[Task directions]
In the material below, how many lines include the string "that"? Answer with the number and nothing else.
**********
Computed values

[DFT-r2SCAN] hausmannite (manganese(II,III) oxide) (remark: the highest polar mode's): Γ-point TO mode frequency = 590 cm^-1
[RPBE] rock-salt EuSe (Fm-3m): Γ-point TO mode frequency = 119 cm^-1 [observed: zone-centre TO phonon 130 cm⁻¹ (cubic, 4.2 K, Raman scattering)]
[optB86b-vdW] B1 lithium chloride: Γ-point TO mode frequency = 204 cm^-1 [observed: zone-centre TO phonon 191 cm⁻¹ (table mostly at 300 K)]
[PET-MAD, harmonic, on a structure that the potential relaxed and DFT didn't] B3 aluminum phosphide: Γ-point TO mode frequency = 433 cm^-1 [observed: zone-centre TO phonon 439 cm⁻¹ (sphalerite, 298 K)]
Computed values

## tetragonal perovskite PbVO3, ferromagnetic
WC results
near-Fermi-level density of states (DOS, window half-width ≈ 0.4 eV): 0.349 states/eV per atom
spin polarization P close to the Fermi level: 94.11 %
maximum atom-resolved spin moment: 0.778 μ_B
Calculated properties

Calculations on the reaction Ti(N(CH3)2)2* + H* → Ti(N(CH3)2)* + HN(CH3)2* on Si-terminated TiSi(210) (axes b < c < a) with harmonic transition-state theory on optB88-vdW//rev-vdW-DF2 (remark: the same calculation in rev-vdW-DF2 missed its lab check on barriers; a lower minimum lies just before the saddle; only an estimate, as no saddle converged) yield a log10 of the forward rate coefficient in s⁻¹ per surface site at 200 °C, for unit coverages of the reactants of -2.5, a log10 of the forward rate coefficient in s⁻¹ per surface site at 300 °C, for unit coverages of the reactants of 0.2 and a log10 of the forward rate coefficient in s⁻¹ per surface site at 400 °C, for unit coverages of the reactants of 2.2. With harmonic transition-state theory on RPBE//rev-vdW-DF2, we obtain for the reaction Al(CH2CHCH2)I2* → AlI2* + CH2CHCH2* on Al/Rh-terminated RhAl(110) a decadic logarithm of the forward rate coefficient in s⁻¹ at 200 °C of 3.9, a decadic logarithm of the forward rate coefficient in s⁻¹ at 300 °C of 5.6, a decadic logarithm of the forward rate coefficient in s⁻¹ at 400 °C of 6.7 and a log10 of the reactive sticking probability at 300 °C of 0.0.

- Ta2MoC2 (P4mm): DFT-r2SCAN crystallographic density Dx 13.09 g cm⁻³, E_compound − E_competing phases 107 meV atom⁻¹, atomization energy per atom 7.81 eV atom⁻¹, electronic density of states at the Fermi level N(EF) 0.29 per eV per atom
- MgTi2V2N5 (C2/m): DFT-r2SCAN mean atomic volume 9.3 Å³/atom
- ZnNiSb2S5 (P2/c): r²SCAN+rVV10 crystallographic density Dx 4.27 g cm⁻³, E_compound − E_competing phases 147 meV atom⁻¹, atomization energy per atom 3.42 eV atom⁻¹
- Ti7Mn8Al (Pm-3m): DFT-r2SCAN mean atomic volume 13.8 Å³/atom
- VAsO5 (P1), (10-1) slab: DFT-r2SCAN (remark: perhaps lowered by a distortion) surface energy γ 0.34 J/m2
- CaCoN (P42/mmc), (101) surface: DFT-r2SCAN ionization potential 2.85 eV
- SrTiO2 (P4mm): r²SCAN+U E_f -2.84 eV atom⁻¹
- Al3Si4Sb3 (Pm), ISPIN = 1: r²SCAN+rVV10 calculated band-gap energy 0.10 eV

Compound & Symmetry & System & Theory & Volume [Å³/atom] & experiment \\
\hline
C28H12F4N4O2S2 & P-1 & pressurized to 4 GPa & PET-OMat-S+D3(BJ) (machine-learned potential) & 9.4 & C28H12F4N4O2S2 (P-1) at ambient pressure: volume 11.58 Å³/atom (298 K, diffraction) \\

NiCu (P-6m2) (on the lattice of PdCu) was studied in SCAN, where its net spin moment equals 0.36 μB/atom. VRu₂Si (Fm-3m, #225) (at 10 GPa) was studied in r2SCAN-L (remark: not the ground state), where its net spin moment equals 0.25 μB/atom. Within LAK, TiZrCrRu (P4mm, #99) is found to have a net spin moment of 0.44 μB/atom. Within r²SCAN, pyrochlore Lu2V2O7 (Fd-3m) (-2.4% uniaxial strain along [110]) is found to have a net spin moment of 0.18 μB/atom. Experimentally, Lu2V2O7 (Fd-3m) has a net moment of 0.176 μB/atom (at 5 K, by magnetisation measurements, on a polycrystal). Ru₂Cu (P-6m2, #187) was studied in PBEsol+SOC, where its net spin moment equals 0.08 μB/atom. Within TPSSh, CuCd₂As₂O₈ (P-1, #2) is found to have a net spin moment of 0.08 μB/atom. Within EV93, MnGa₂O₄ (I-4, #82) is found to have a net spin moment of 0.71 μB/atom. MgYCo₄ (F-43m, #216) was studied in WC, where its net spin moment equals 0.75 μB/atom. Within MS1, Ni₃Co₂Cu (P-3m1, #164) is found to have a net spin moment of 0.94 μB/atom. Within PBEsol, CuNiCo4 (F-43m) (on the lattice of TiNiCo4) is found to have a net spin moment of 1.26 μB/atom. Mg₂NiO₃ (Immm, #71) (ε = -1.5% along [100], all other strain components zero) was studied in PBEsol+U, where its net spin moment equals 0.00 μB/atom. MnB₄ (Pnnm, #58) was studied in WC, where its net spin moment equals 0.11 μB/atom.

1T-vanadium disulfide [P-3m1], +2.4% strain along [11-20], no Poisson relaxation / DFT (LDA) / magnetization M: 0.00 μB per atom
cubic iron(II,III) sulfide (Fe3S4) [Fd-3m], at 5 gigapascals / DFT (LDA) / magnetization M: 0.00 μB per atom
rhombohedral manganese scandium oxide (MnSc2O) [R3m] / WC / magnetization M: 0.65 μB per atom
rhombohedral barium lanthanum ruthenium oxide (Ba2LaRuO6) [R-3], +1.5% isotropic strain within the (0001) plane / hybrid DFT (HSE06) (remark: not the ground state) / magnetization M: 0.30 μB per atom
tetragonal intermetallic Rh3CuNi4 [P4/mmm] / DFT (LDA) / magnetization M: 0.00 μB per atom
LaCo3Pd2 [Cmmm], -3% uniaxial strain along [010], other dimensions held / DFT (PBEsol) / magnetization M: 0.76 μB per atom
MnCuN [P4/nmm], at 12 GPa / hybrid DFT (HSE06) (remark: doubtful: it relaxed to a cell whose proportions differ from the given one's by over 8%) / magnetization M: 1.26 μB per atom
CeTeCl [P4/nmm] / rMS-RPBEl / magnetization M: 0.33 μB per atom
MnPd2Cu [Fm-3m] / DFT (LDA) / magnetization M: 1.11 μB per atom
Mn2GaC [C2/m] / hybrid DFT (HSE06) / magnetization M: 1.57 μB per atom
MnV2O4 [Fd-3m], on the lattice of ZnV2O4 / DFT (PBEsol) / magnetization M: 1.18 μB per atom; vs experiment: unstrained MnV2O4 (spinel, Fd-3m): saturation moment per atom 0.3 μB
tetragonal intermetallic VRh2Sn [I4/mmm] / WC / magnetization M: 0.34 μB per atom
FeIr3 [P4/mmm] / DFT (PBEsol) / magnetization M: 0.00 μB per atom
tetragonal iron cobalt germanide (Fe2CoGe) [P4/mmm] / hybrid DFT (HSE06) / magnetization M: 2.01 μB per atom; vs experiment: Fe2CoGe (F-43m): saturation moment per atom 1.25 μB (polycrystal, 5 K, SQUID magnetometry at 5 T)
orthorhombic intermetallic WMoIrCo [Pmmm], constrained to the WMoIrPt lattice / hybrid DFT (HSE06) / magnetization M: 0.25 μB per atom
orthorhombic intermetallic NiPt3Co4 [C222] / optPBE-vdW / magnetization M: 1.11 μB per atom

Simulation summary

[HSE06 hybrid DFT] M'-lutetium orthotantalate (P2/c), under biaxial strain of -0.75% in the (010) plane (remark: doubtful: the result may have an error that comes from the set-up or the analysis): optical transition energy (median) = 10.70 eV
[optB86b-vdW] Rh4Zn3Sb (I4/mmm): electronic density of states near the Fermi level (within about 0.2 eV) = 0.220 states/eV per atom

DFT results

At the PBEsol level, AgGaOTe [R3m, #160] (at 2 gigapascals) shows a calculated band gap of 0.00 eV.
According to LDA, ScTaP2Cl2 [P2/m] (at 4 GPa) has a calculated band gap of 0.00 eV.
**********
[Result]
2